On 2/6/25 21:08, Maxim Levitsky wrote:
Do you think that it's possible? or know if there were any efforts
to get rid of lock_all_vcpus to avoid this problem? If not possible,
maybe we can exclude the lock_all_vcpus from the lockdep validator?
AFAIK, on x86 most of the similar cases where lock_all_vcpus could
be used are handled by assuming and enforcing that userspace will
call these functions prior to first vCPU is created an/or run, thus
the need for such locking doesn't exist.
The way x86 handles something like lock_all_vcpus() is in function
sev_lock_vcpus_for_migration(), where all vCPUs from the same VM are
collapsed into a single lock key.
This works because you know that multiple vCPU mutexes are only nested
while kvm->lock is held as well.

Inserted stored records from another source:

First-principles data

At the LAK level, TiTaO4 (space group Cmmm) shows a calculated band gap of 0.0 eV.
At the optB86b-vdW level, NbMo2S6 (space group Cm) shows a calculated band gap of 0.0 eV.
At the HSE06 level, the (110) face of NbTe4 (space group P4/mcc) (9.2 Å film) (remark: doubtful: the step to a band edge, which was taken from another method's bands, may not hold here) shows a calculated band gap of 0.0 eV. In the lab, bulk NbTe4 (P4/mcc) shows a band gap of 0 eV (metallic, no gap).
According to SCAN, the (010) surface of CdV2O6 (space group C2/m) (5.4 Å film) has a calculated band gap of 2.9 eV.
At the r²SCAN level, the (010) face of In4AlGaAs6 (space group Cm) (6.3 Å film) shows a calculated band gap of 0.8 eV.
According to PBE, phenacite-type Ge3N4 has a calculated band gap of 1.7 eV.
At the HSE06@PBE level, the (100) face of PbFBr (space group P4/nmm) (8.3 Å film) shows a calculated band gap of 4.3 eV.
At the HSEsol level, the (11-20) face of h-WO3 (space group P6/mmm) (8.6 Å film) shows a calculated band gap of 1.7 eV. Measurements on WO3 (hexagonal, P6/mmm) find a band gap of 2.74 eV (nanostructure, UV-vis diffuse reflectance).
According to PBEsol, B2 YZn (space group Pm-3m) has a calculated band gap of 0.0 eV. Experimentally, it has a band gap of 0 eV (a metal, no gap).
According to HSE06@PBE, the (11-20) surface of SnGeSTe (space group R3m) (4.1 Å film) has a calculated band gap of 1.6 eV.
At the PBE level, ordered Ge0.5Si0.5O2 (space group P21/c) shows a calculated band gap of 2.7 eV.
At the r²SCAN level, the (100) surface of Li2GeO3 (space group Cmc21) (4.8 Å film) shows a calculated band gap of 4.4 eV. In experiments on bulk Li2GeO3 (Cmc21), the optical gap is 6.0 eV.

Calculated properties

compound & symmetry & system & theory & remark & result & observed \\
\hline
Sn₂Ag₂Ba & I4/mmm, tetragonal & - & HSE06 & - & electronic density of states near the Fermi level (within about 0.2 eV) 0.317 states/eV per atom & - \\
ZnAuRh₂Ba₄ & P6̄m2, hexagonal & - & PBEsol & - & electronic density of states near the Fermi level (within about 0.2 eV) 0.818 states/eV per atom & - \\
Mo₄W₃Ta₂(112̄0) surface & P3̄m1, trigonal & 6.7 Å thick & r²SCAN+SOC & doubtful: it includes the strain energy of another functional's geometry & surface energy 3.3 J m-2 & - \\
SrTe₂(100) surface & I4/mcm, tetragonal & 13.8 Å thick & N12-SX & - & calculated Eg^dir 1.836 eV & - \\
Sn3GeS3Se5 & P3m1 & Cr substituting for Sn (site 2 of 3), 1 in 12 & PBEsol+DMFT & - & maximum long-time d-shell magnetic moment in the paramagnetic phase 3.166 Bohr magnetons; maximum equal-time d-shell moment 3.397 Bohr magnetons & - \\
chalcopyrite AgAlS2 & I-42d & Ir substituting for Al, 1 in 8 & PBEsol & - & substitution energy 4.5 eV & - \\
BaNiO₃ (barium nickelate) & P6₃mc, hexagonal & molybdenum at the nickel position, substituted fraction x = 1/6 & r2SCAN & doubtful & substitution energy -4.1 eV & - \\
ilmenite nickel(II) titanate & R3̄, rhombohedral & - & BEEF-vdW & not the ground state & largest atomic spin magnetic moment 1.545 Bohr magnetons & ordered moment = 2.2 μB (trigonal, for Ni, 4.2 K) \\
IrNiSi & F-43m & - & r2SCAN & - & electronic density of states near the Fermi level (within about 0.4 eV) 0.388 states/eV per atom & - \\
GaAuSc & Pnma, orthorhombic & - & PBEsol & - & calculated bandgap energy 0.0 eV & - \\
Pb₂AgClBr₄ & C2/m, monoclinic & bismuth at the lead position, substituted fraction x = 1/6 & r2SCAN & - & substitution energy 1.9 eV & - \\
SnGe₁₁ & R3, rhombohedral & nitrogen at the germanium position (site 2 of 7), substituted fraction x = 1/44 & MACE-MPA-0 (machine-learned potential) & - & substitution energy 2.0 eV & - \\
Pd2Te3 & P-3m1 & (10-10) surface, 14.2 Å film & r2SCAN & - & electronic density of states near the Fermi level (within about 0.2 eV) 0.322 states/eV per atom & - \\
HfAg₂Cl₆ & - & 2D sheet & BEEF-vdW & - & E_vac − E_CBM 4.5 eV & - \\
A15 Cr₃Ge & - & cobalt at the germanium position, substituted fraction x = 1/8 & PBEsol & - & substitution energy 0.9 eV & - \\
HfPd14Ag & P4/mmm & neutral Pd vacancy (site 3 of 5), 32-atom cell & mBEEF & - & electronic density of states near the Fermi level (within about 0.4 eV) 1.077 states/eV per atom & - \\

Task: estimate the DFT-HSE06 result for CaMg₃Ti₄O₁₂ (No. 6) (remark: doubtful: the cell and its end members may not have kept one structure).
Answer: ΔE_mix vs. Pnma CaTiO₃ and Pnma MgTiO₃ 18.65 meV per atom

Q: What does rSCAN give for CaMgTi2O6 (Pmn21) (remark: doubtful: it includes the strain energy of another functional's geometry)?
A: The ΔE_mix vs. Pnma CaTiO₃ and Pnma MgTiO₃ is 24.18 meV per atom.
DFT results

CHKN2 (P2_12_12_1, #19), (001) surface plane, terminated by H (out of CNH) over N, KC, N, K, N, CN (out of CNH) and H, from the bulk band edges by r²SCAN+rVV10 -> CBM depth below vacuum 0.49 eV
ZrSrO3 (Cmcm, #63), (001) surface plane, terminated by O over Zr2O2, from the bulk band edges by HSE -> CBM depth below vacuum 1.34 eV
KPO2NH (R-3, #148), (10-11) surface plane, terminated by O over KO, from the bulk band edges by HSE -> CBM depth below vacuum 0.48 eV
ZrCuSiAs-type ZnLaAsO, (100) surface plane, terminated by ZnLaAsO over ZnLaAsO, from the bulk band edges by r²SCAN -> CBM depth below vacuum 2.89 eV
Rb2Se2 (P-62m, #189), (11-20) surface plane, terminated by 2 Rb over Rb and 6 Se, from the bulk band edges by HSE -> CBM depth below vacuum 1.50 eV
Na2Se2 (P6_3/mmc, #194), (10-11) surface plane, terminated by a half layer of Na over Na and Se, from the bulk band edges by HSE -> CBM depth below vacuum 2.33 eV
Mn2Na3SbO6 (C2/m, #12), (10-1) surface plane, terminated by O over Na3Mn2SbO4, from the bulk band edges by r²SCAN+U -> CBM depth below vacuum 2.19 eV
ZnO (P6_3mc, #186), (10-10) surface plane, terminated by Zn2O2 over Zn3O3, from the bulk band edges by HSE -> CBM depth below vacuum 4.52 eV; vs measured: ZnO (wurtzite, P63mc): electron affinity 4.35 eV
SrMo2O16P4 (P2_1/c, #14), (100) surface plane, terminated by O over a half layer of O, O, Mo and P, from the bulk band edges by HSE -> CBM depth below vacuum 5.52 eV
CuLaOTe (P4/nmm, #129), (101) surface plane, terminated by La over CuO, from the bulk band edges by HSE -> CBM depth below vacuum 0.97 eV
Ag2InGaS4 (I-4), (101) surface, ending in Ag over S and Ag, from the bulk band edges by r²SCAN -> CBM depth below vacuum 4.62 eV
Ag2SrSiSe2S2 (C2, #5), (10-1) surface plane, terminated by Se over S, from the bulk band edges by r²SCAN -> CBM depth below vacuum 4.01 eV
CrCaP2O7 (P-1, #2), (100) surface plane, terminated by O over O, from the bulk band edges by r²SCAN+U -> CBM depth below vacuum 3.52 eV
Al2S3 (R-3c, #167), (10-11) surface plane, terminated by S over Al, S and Al, from the bulk band edges by r²SCAN -> CBM depth below vacuum 4.36 eV
trigonal Te (P3121), (10-10) surface, ending in Te over Te and Te, from the bulk band edges by HSE -> CBM depth below vacuum 4.26 eV; vs measured: Te (P3121): electron affinity 4.6 eV
Cd2GeP4 (Pnma, #62), (001) surface plane, terminated by 2 P over 2 Cd, from the bulk band edges by HSE -> CBM depth below vacuum 3.85 eV
WTeO6 (R-3), (10-10) surface, ending in 2 O over WTeO2, from the bulk band edges by r²SCAN -> CBM depth below vacuum 6.98 eV
Na2K4Si6O15 (C2/c, #15), (100) surface plane, terminated by a half layer of K over O, from the bulk band edges by HSE -> CBM depth below vacuum 0.08 eV
alpha-SrSiO3 (C2/c, #15), (11-1) surface plane, terminated by a half layer of O over SiO, a half layer of O and Sr, from the bulk band edges by r²SCAN -> CBM depth below vacuum 1.80 eV
wolframite TaInO4, (010) surface plane, terminated by 2 O over In, from the bulk band edges by HSE -> CBM depth below vacuum 2.66 eV
monoclinic RuP4, (111) surface plane, terminated by P over 2 P, P and 2 Ru, from the bulk band edges by HSE -> CBM depth below vacuum 4.06 eV
FeCaO2Cl (C2/m, #12), (10-1) surface plane, terminated by Cl over FeO2, from the bulk band edges by HSE -> CBM depth below vacuum 3.29 eV
Mg3Yb4H14 (P-62m, #189), (20-21) surface plane, terminated by 3 H (out of 5 H) over H, from the bulk band edges by r²SCAN -> CBM depth below vacuum 1.99 eV
zinc-blende InAs (F-43m), (100) surface, ending in half a plane of In over As, from the bulk band edges by HSE -> CBM depth below vacuum 4.44 eV; vs measured: InAs (F-43m): electron affinity 4.9 eV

BaSr7Ti8O24 in No. 221, substitutional Na on the Sr site (Na_Sr) (site 3 of 3), 1 in 7
functional: r²SCAN
calculated largest eigenvalue gap in the neighborhood of the Fermi level: 2.314 eV
calculated gap between the highest occupied and lowest unoccupied levels: 0.000 eV

TaAlB (001) surface in No. 63, 4.6 Å film
functional: r²SCAN
E_surf: 2.62 J/m^2

Cu3AgZn2Si2S8 in No. 5
functional: LDA
remark: doubtful: it includes the strain energy of another functional's geometry
formation energy referenced to the I-4 phases of Cu2ZnSiS4 and Ag2ZnSiS4: 15.08 meV/atom

Ga2S2Se in No. 109
functional: GW (G0W0 from r2SCAN)
calculated VBM–CBM gap: 3.96 eV

Y3IrRhPtZn3 in No. 143, substitutional Ag on the Rh site (Ag_Rh), 1 in 6
functional: r2SCAN+rVV10
substitutional energy: 1.12 eV

FeCo3Pd3 (100) surface in No. 44, 5.3 Å film
functional: LDA
total magnetic moment per atom: 1.35 μB/atom

Sc8AgGa2 (110) surface in No. 12, 8.9 Å film
functional: HSE06
calculated VBM–CBM gap: 0.00 eV

Ni7GaAs2 (100) surface in No. 139, 3.6 Å film
functional: PBEsol
remark: doubtful: the cells may differ in a second way, such as a distortion that only some of them made, so their differences needn't come from the stated change
workfunction: 4.72 eV

Hf4Co2Ni2SiGe7 in No. 8
functional: r²SCAN
mean interatomic distance between silicon and its 3 nearest neighbouring atoms: 2.349 angstrom
mean interatomic distance between germanium and its 3 nearest neighbouring atoms: 2.422 angstrom

InNbO4 in P2/c
functional: PBEsol
shortest interatomic contact: 1.875 angstrom

HfTiPt2Se8 in No. 5, two-dimensional (2D) nanosheet, 1 layer
functional: PBEsol
remark: doubtful: the result may have an error that comes from the set-up or the analysis
ionization energy: 5.44 eV

InAl2AsSb2 in Imm2, (010) surface, 12.9 Å film
functional: HSE06
calculated VBM–CBM gap: 1.27 eV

First-principles data

DFT-PBEsol gives CsICl2 (R-3m) a static dielectric constant κ of 9.
DFT-PBEsol predicts that AgK₂OBr (P4/mmm, no. 123) has a static dielectric constant κ of 8.
DFT-r2SCAN gives 3R-GaAgO₂ (remark: doubtful) a static dielectric constant κ of 11.
DFT-PBEsol predicts that YInSc₂N₄ (P2/m, no. 10) (remark: doubtful) has a static dielectric constant κ of 53.
DFT-PBEsol gives CdBeSSe (R3m, no. 160) (remark: doubtful) a static dielectric constant κ of 11.
DFT-PBEsol predicts that LaAsO₄ (I4₁/a, no. 88) has a static dielectric constant κ of 16.
DFT-PBEsol gives CdAg₂SiS₂Se₂ (Fmm2, no. 42) (remark: doubtful) a static dielectric constant κ of 11.
DFT-r2SCAN predicts that ordered SrGaAlTe₀.₅S₃.₅ (Cm, no. 8) has a static dielectric constant κ of 9.
DFT-PBEsol predicts that TlSe-type InKS₂ (I4/mcm, no. 140) has a static dielectric constant κ of 9.
DFT-PBEsol gives LN-type TiZnO₃ a static dielectric constant κ of 37. Experiment gives TiZnO3 (ilmenite, R-3) a static permittivity of 19 (ceramic, microwave, 10 GHz).
DFT-r2SCAN predicts that AgScF₄ (P4/mmm, no. 123) has a static dielectric constant κ of 13.
DFT-r2SCAN predicts that GaAlCdSe₃Te (P1, no. 1) (biaxially strained by -1.5% in the (100) plane) has a static dielectric constant κ of 9.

First-principles data

Compound; Space group; Theory; Calculated excess of the least direct gap over the band gap by DD-RSH-CAM [eV]
BeZn₄S₅; I4̄m2, no. 119; DD-RSH-CAM with spin-orbit coupling; 0.00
r²SCAN predicts that MgHf2RhPd2Sb3 (#156) has a mass per unit volume of 9.38 g/cm3, an E_compound − E_competing phases of 14 meV atom⁻¹ and an atomisation energy per atom of 4.83 eV per atom. r²SCAN predicts that BaSr2Be4Si4B4O21 (#31) has a mass per unit volume of 3.80 g/cm3, an E_compound − E_competing phases of 37 meV atom⁻¹ and an atomisation energy per atom of 6.45 eV per atom. r2SCAN+rVV10 predicts that Cs3As9P2 (#60) has a mass per unit volume of 3.94 g/cm3, an E_compound − E_competing phases of 34 meV atom⁻¹ and an atomisation energy per atom of 2.99 eV per atom. r²SCAN predicts that Ca6ZrO8 (#225) has a mass per unit volume of 3.51 g/cm3, an E_compound − E_competing phases of 16 meV atom⁻¹ and an atomisation energy per atom of 6.06 eV per atom. r²SCAN predicts that Mg2Au (P4/nmm) has a mass per unit volume of 6.88 g/cm3, an E_compound − E_competing phases of 80 meV atom⁻¹, an atomisation energy per atom of 2.71 eV per atom and a total DOS at the Fermi energy of 0.36 per eV per atom. r2SCAN+rVV10 gives SbOCl (#88) a mass per unit volume of 3.07 g/cm3, an E_compound − E_competing phases of 104 meV atom⁻¹ and an atomisation energy per atom of 3.55 eV per atom. As measured, SbOCl (P21/c) has a density of 4.36 g/cm³ (single crystal, X-ray density from cell, X-ray diffraction). r2SCAN+rVV10 gives CsNaSb (#12) a mass per unit volume of 3.75 g/cm3, an E_compound − E_competing phases of 77 meV atom⁻¹ and an atomisation energy per atom of 2.08 eV per atom. r2SCAN+rVV10 predicts that LaPrTe2 (#166) has a mass per unit volume of 6.71 g/cm3, an E_compound − E_competing phases of -4 meV atom⁻¹ and a total DOS at the Fermi energy of 0.60 per eV per atom.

First-principles data

Compound, Space group, System, Method, Remark, Result
ordered AlP0.75As0.25, R3m, -, HSE06, -, calculated E_g^dir 3.036 eV
CuNiRhTa, I-4m2, -, PBEsol, -, DOS near E_F (about ±0.2 eV) 0.453 states/eV per atom; average band velocity magnitude at E_F 4.683 10⁵ m/s; Hill-averaged shear modulus G_H 90.93 GPa; Young's modulus E in the Hill approximation 242.5 GPa; elastic modulus C11 299.9 GPa; elastic modulus C12 206.7 GPa
W2InScO8, P-3m1, -, MGGAC, -, calculated E_gap 3.9 eV
ZrHfBa2O6, P4/mmm, "-2.4% (001) biaxial strain, out-of-plane dimension fixed", DD-RSH-CAM, -, calculated E_gap 6.0 eV
ordered Al0.75In0.25N, P-43m, -, RPA@r2SCAN, -, E_form -1.1 eV atom⁻¹
In3Ga2As5, I-4m2, -, PET-OMAD-S (machine-learned potential), -, "average lattice thermal conductivity at 300 K 12.45 W m-1 K-1; phonon thermal conductivity κ_ph in the plane normal to c at 300 K 14.08 W m-1 K-1; κ_l,avg (300 K, no isotope scattering) 12.49 W m-1 K-1"
Ir2SbAsSe2, P21, -2.25% uniaxial strain along [001], PET-OMAD-S (machine-learned potential), -, strain energy per atom 7.811 meV per atom; axial stress under uniaxial loading (tensile positive) -6.027 GPa
PbCdAg2S2Se2, Fmm2, -, HSE12+SOC, doubtful, calculated E_g^dir 0.527 eV
HfSc2SrO6, P-3m1, -, PBEsol, without LO-TO splitting, highest Γ-point phonon frequency 796 cm^-1
NbTaAsP3, Cm, -, HSE06, -, E_form -0.8 eV atom⁻¹
Zn3Mg3S5Se, P3m1, -, B1WC, -, calculated E_gap 2.9 eV
TiSi2Se6, P-31m, -, PBEsol, -, lowest zone-center optical phonon frequency (negative if imaginary) 91.96 cm^-1
Co9TiTa2, P-3m1, -1.5% isotropic strain within the (0001) plane, r²SCAN, -, DOS near E_F (about ±0.4 eV) 0.866 states/eV per atom; strain energy per atom 9.796 meV per atom; average in-plane stress (tensile positive) -9.401 GPa
AuLa3S6, P-1, -3.6% isotropic strain within the (001) plane, PET-OMat-S (machine-learned potential), -, strain energy per atom 20.47 meV per atom; average in-plane stress (tensile positive) -3.521 GPa
Hf4NiGe, I422, -, PBEsol, doubtful, basal-plane ρ_e-ph at 300 K 150.2 uOhm cm; e-ph resistivity at 300 K (I ∥ c) 72.57 uOhm cm; electron-phonon coupling strength λ 0.994; 300 K electron mean free path 1.449 nm
Al2Pd2MgBa, P-3m1, -, PET-MAD-S 1.6 (machine-learned potential), -, lowest zone-center optical phonon frequency (negative if imaginary) 50.10 cm^-1
Mg4PAsI2, P2/m, -, PET-MAD-S 1.6+D3(BJ) (machine-learned potential), -, elastic-constant Debye temperature T_D 301.2 K
AsSCl, P3m1, -, PET-MAD-S 1.6+D3(BJ) (machine-learned potential), without LO-TO splitting, highest Γ-point phonon frequency 337 cm^-1
TaZnGaSi, I-4m2, -, MACE-MPA-0 (machine-learned potential), -, Hill-averaged shear modulus G_H 73.24 GPa; Young's modulus E in the Hill approximation 186.7 GPa; elastic modulus C11 243.6 GPa; elastic modulus C12 167.6 GPa; elastic modulus C13 62.57 GPa; elastic modulus C33 204.7 GPa
NiYSi, P4/nmm, -, vdW-DF-cx, -, DOS near E_F (about ±0.2 eV) 0.917 states/eV per atom
Na4H2O2BrCl, Pm, -3% uniaxial deformation along [010], PBEsol, -, volume 16 Å³/atom
Al2SiTe, I-42d, shear strain of +2.25% between the [001] and [100] directions, PBEsol, -, lowest zone-center optical phonon frequency (negative if imaginary) 69.24 cm^-1
CdSc2, Cmcm, in the unit cell of Sc2Zn, r²SCAN, -, lowest zone-center optical phonon frequency (negative if imaginary) 36.34 cm^-1
TaP, I41md, -0.8% biaxial strain in the (001) plane, LDA, -, volume 15 Å³/atom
Calculated properties

* tetragonal HfPtPd$_{2}$ [P4/mmm]: HSEsol+SOC density of states within about 0.2 eV of the Fermi level 0.086 states/eV per atom
* tetragonal ordered Rb$_{0.5}$K$_{0.5}$CaAs [P4mm]: HSE06 mean electron mass 0.24 electron masses
* cubic FeNi$_{7}$ [Fm$\bar{3}$m]: PBEsol+DMFT largest lasting moment of a d shell in the paramagnet 2.649 μB, largest instantaneous moment of a d shell 2.849 μB
* AuInI4 [I-4]: MACE-MPA-0 (machine-learned potential) volume 46.7 Å³ per atom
Compound; Space group; Case; Functional; Result; measured
orthorhombic Mo2ZrO8; -; -; r2SCAN; average volume per atom 18.1 Å3/atom; volume 17.87 Å³/atom (diffraction)
Zn6CuMn; P4/mmm, tetragonal; +1% biaxial strain in the (001) plane; r2SCAN; frequency of the lowest Γ-point optical mode (negative values denote imaginary frequencies) 80.52 cm-1; -
BaCoPtP2; I-4m2; -; PBEsol; B_0 87 GPa; -
Nb2Ca2O7; Cmc21, orthorhombic; -; SevenNet-0 (machine-learned potential); enthalpy of formation -2.87 eV atom⁻¹; Nb2Ca2O7 (P21): formation enthalpy -3346 kJ/mol (298.15 K)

Simulation summary

Compound & Symmetry & System & Method & Remark & Specific surface energy [J/m2] \\
\hline
V7W2Mo2 (100) & C2/m, monoclinic & 5.4 Å film & HSE03 & doubtful: it includes the strain energy of another functional's geometry & 3.32 \\
Cu5Al4 & I4/mmm & (110) surface, 11.1 Å film & r2SCAN+rVV10 & - & 1.73 \\
Ba2Mg6In & C2/m & (100) surface, 10.6 Å film & r2SCAN & - & 0.50 \\
Fe3Al4 & I4/mmm & (100) surface, 4.5 Å film & MEAM (force field) & - & 1.70 \\
Y2IrNi (010) & P2_1/m, monoclinic & 4.1 Å film & vdW-DF & doubtful: it includes the strain energy of another functional's geometry & 1.55 \\
KTl2Br3 (010) & Immm, orthorhombic & 16.4 Å film & LDA & doubtful: it includes the strain energy of another functional's geometry & 0.15 \\
Hf3Zr2Mn & Cmmm & (100) surface, 7.3 Å film & r2SCAN & - & 1.91 \\
NiRhF6 & P312 & (11-20) surface, 9.5 Å film & PBEsol & - & 0.97 \\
When KNaCaSn intermetallic (space group F-43m) (start: r²SCAN) is calculated with GW (G0W0 from r2SCAN), the calculated electronic band gap is 1.40 eV.

When KYGeS4 (space group P21, No. 4) is calculated with GW (G0W0 from r2SCAN), the calculated electronic band gap is 4.19 eV. In the lab, it shows a band gap of 3.15 eV.

We ran r²SCAN on Th(SeO3)2 (space group C2/c) and found that its calculated electronic band gap is 5.09 eV.

We ran r2SCAN+rVV10 on the copper scandium titanium sulfide CuScTi$_{2}$S$_{6}$ (space group P-31m) and found that its calculated electronic band gap is 0.11 eV.

When the rubidium neodymium tantalum oxide RbNdTa$_{2}$O$_{7}$ (space group P4/mmm) is calculated with HSE06 (remark: 4f levels left out), the calculated electronic band gap is 3.84 eV. Experiment gives RbNdTa2O7 (phase not stated) a band gap of 4.54 eV (powder).

We ran HSE06 on NbON (space group P3m1) and found that its calculated electronic band gap is 3.20 eV. Experimentally, NbON (P21/c) has a band gap of 2.1 eV (film).

When RbNa3PbO3 (space group P21) is calculated with HSE06, the calculated electronic band gap is 3.10 eV.

We ran HSE06 on Mn$_{4}$NaAsTe$_{3}$ (space group P4mm) and found that its calculated electronic band gap is 1.91 eV.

formula  symmetry  system  theory  result
Hf3ZrO8  Pm  neutral Zr vacancy, 48-atom cell, from the pure elements  DFT (PBEsol)  formation energy 15.13 eV
In2Ni9Sc  R-3m  Nb substitutional on Sc (Nb_Sc), 1 in 4  DFT (PBEsol)  density of states within about 0.4 eV of the Fermi level 1.125 states/eV per atom; spin polarisation near the Fermi level -15.99 %; net spin moment of the cell 7.456 μB; largest spin moment on one atom 0.265 μB
Pd5PtAl2  I4/mmm  -  MACE-MPA-0 (machine-learned potential)  bulk modulus 159 GPa
Ca4Mg  I4/m  (101) face, 11.1 Å film  HSE06 hybrid DFT  work function 2.73 eV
Simulation summary

Task: estimate the revTPSS result for Mn2Pt3 (space group I4/mmm) (remark: not the ground state).
Answer: magnetization M 1.8 μB per atom

Q: What does MACE-MPA-0 (machine-learned potential) give for Li3Pt4Mn (space group Pmmm)?
A: The atomic volume is 14 Å³ per atom.

Task: estimate the r²SCAN result for Bi2Ca5O2 (space group P4/mmm).
Answer: hole eff. mass (directional harmonic avg.) 0.222 m₀

Q: What does r2SCAN+rVV10 give for D022 Al3V (+3.6% [100]/[001] shear strain)?
A: The mean density of states in a window of roughly ±0.2 eV centred on EF is 0.214 states/eV per atom, the avg. Fermi velocity vF is 2.036 10⁵ m/s, the strain energy is 6.844 meV/atom and the shear stress τ is 4.258 GPa.

Task: estimate the HSE06 result for HfRu4Ge3 (space group Pmmm).
Answer: mean density of states in a window of roughly ±0.2 eV centred on EF 0.128 states/eV per atom

Q: What does rev-vdW-DF2 give for Pt2TaS2Se4 (space group P3m1) (using the TaSn2S2Se4 cell parameters)?
A: The mean density of states in a window of roughly ±0.2 eV centred on EF is 0.301 states/eV per atom.

Task: estimate the HSEsol result for ordered Hg0.75Zn0.25S (space group Amm2) (Ima2 configuration).
Answer: calculated band gap 0.8 eV

Q: What does r²SCAN give for Ni3AgSb2Bi (space group Cm)?
A: The atomic volume is 18 Å³ per atom.

Task: estimate the LDA result for Pb4GeSe5 (space group I4) (remark: doubtful: it includes the strain energy of another functional's geometry).
Answer: ΔEf -0.5 eV per atom

Q: What does EAM (force field) give for Cu7Co (space group Fm-3m) (remark: not the ground state)?
A: The lowest Γ-point phonon frequency excluding acoustic modes (imaginary reported as negative) is 105.8 cm^-1.

As measured, Al6C3N2 (R-3m) has a = 3.248, c = 40.03 Å (15R) and a density of 3.076 g/cm³ (X-ray density, X-ray diffraction).
Task: estimate the r²SCAN result for Al6C3N2 (space group R-3m).
Answer: unit-cell parameter a 3.253 Å, c lattice constant 40.22 Å, ρ 3.053 g cm⁻³, average nearest-neighbor distance 1.897 Å, minimum first-shell distance around Al 1.814 Å and largest Al–ligand distance in the first coordination shell 2.007 Å

Task: estimate the PBEsol result for MnHf4 (space group Ibam) (+1% (001) biaxial strain).
Answer: calculated band gap 0.0 eV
TiNb3Mn8 in Cm by r2SCAN meta-GGA -> Bader volume averaged over Ti sites 11.2 Å³, Bader volume averaged over Nb sites 16.5 Å³, Bader volume averaged over Mn sites 14.2 Å³
CaSc$_{4}$Al$_{5}$ in P4/mmm by r2SCAN meta-GGA -> R at λ = 450 nm 56 %, R at λ = 550 nm 59 %, R at λ = 633 nm 59 %, R at λ = 650 nm 60 %
K$_{2}$LiPSe$_{4}$ in Fddd by r2SCAN+rVV10 -> effective hole mass parallel to b 0.73 m₀, a-axis hole effective mass 1.1 m₀, c-axis hole effective mass 3.6 m₀
LiBiCu$_{2}$F$_{8}$ in I422 by r2SCAN meta-GGA -> effective mass of electrons 35.00 m₀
amorphous TiO2 with 4.1 OH/nm², full inhibitor layer of acetylacetone (enol) (bound by Hacac + OH* → C5H7O2* + H2O), 1.46 nm² cell, 2.0 molecules per nm² | HSE06-D3(BJ)//r2SCAN+rVV10 (remark: r2SCAN+rVV10 missed its lab check on layers' densities and losses; one patch of a glass that a learned potential made; sensitive to the site) | average reaction energy per molecule -0.62 eV | reaction energy for re-adsorption of the most weakly bound molecule -0.16 eV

Since that's the case also for ARM's
lock_all_vcpus(), perhaps sev_lock_vcpus_for_migration() and
sev_unlock_vcpus_for_migration() could be moved to virt/kvm/kvm_main.c
(and renamed to kvm_{lock,unlock}_all_vcpus_nested(); with another
function that lacks the _nested suffix and hardcodes that argument to 0).
RISC-V also has a copy of lock_all_vcpus() and it also has the kvm->lock
around it thanks to kvm_ioctl_create_device(); so it can use the same
generic function, too.
Paolo
Recently x86 got a lot of cleanups to enforce this, like for example
enforce that userspace won't change CPUID after a vCPU has run.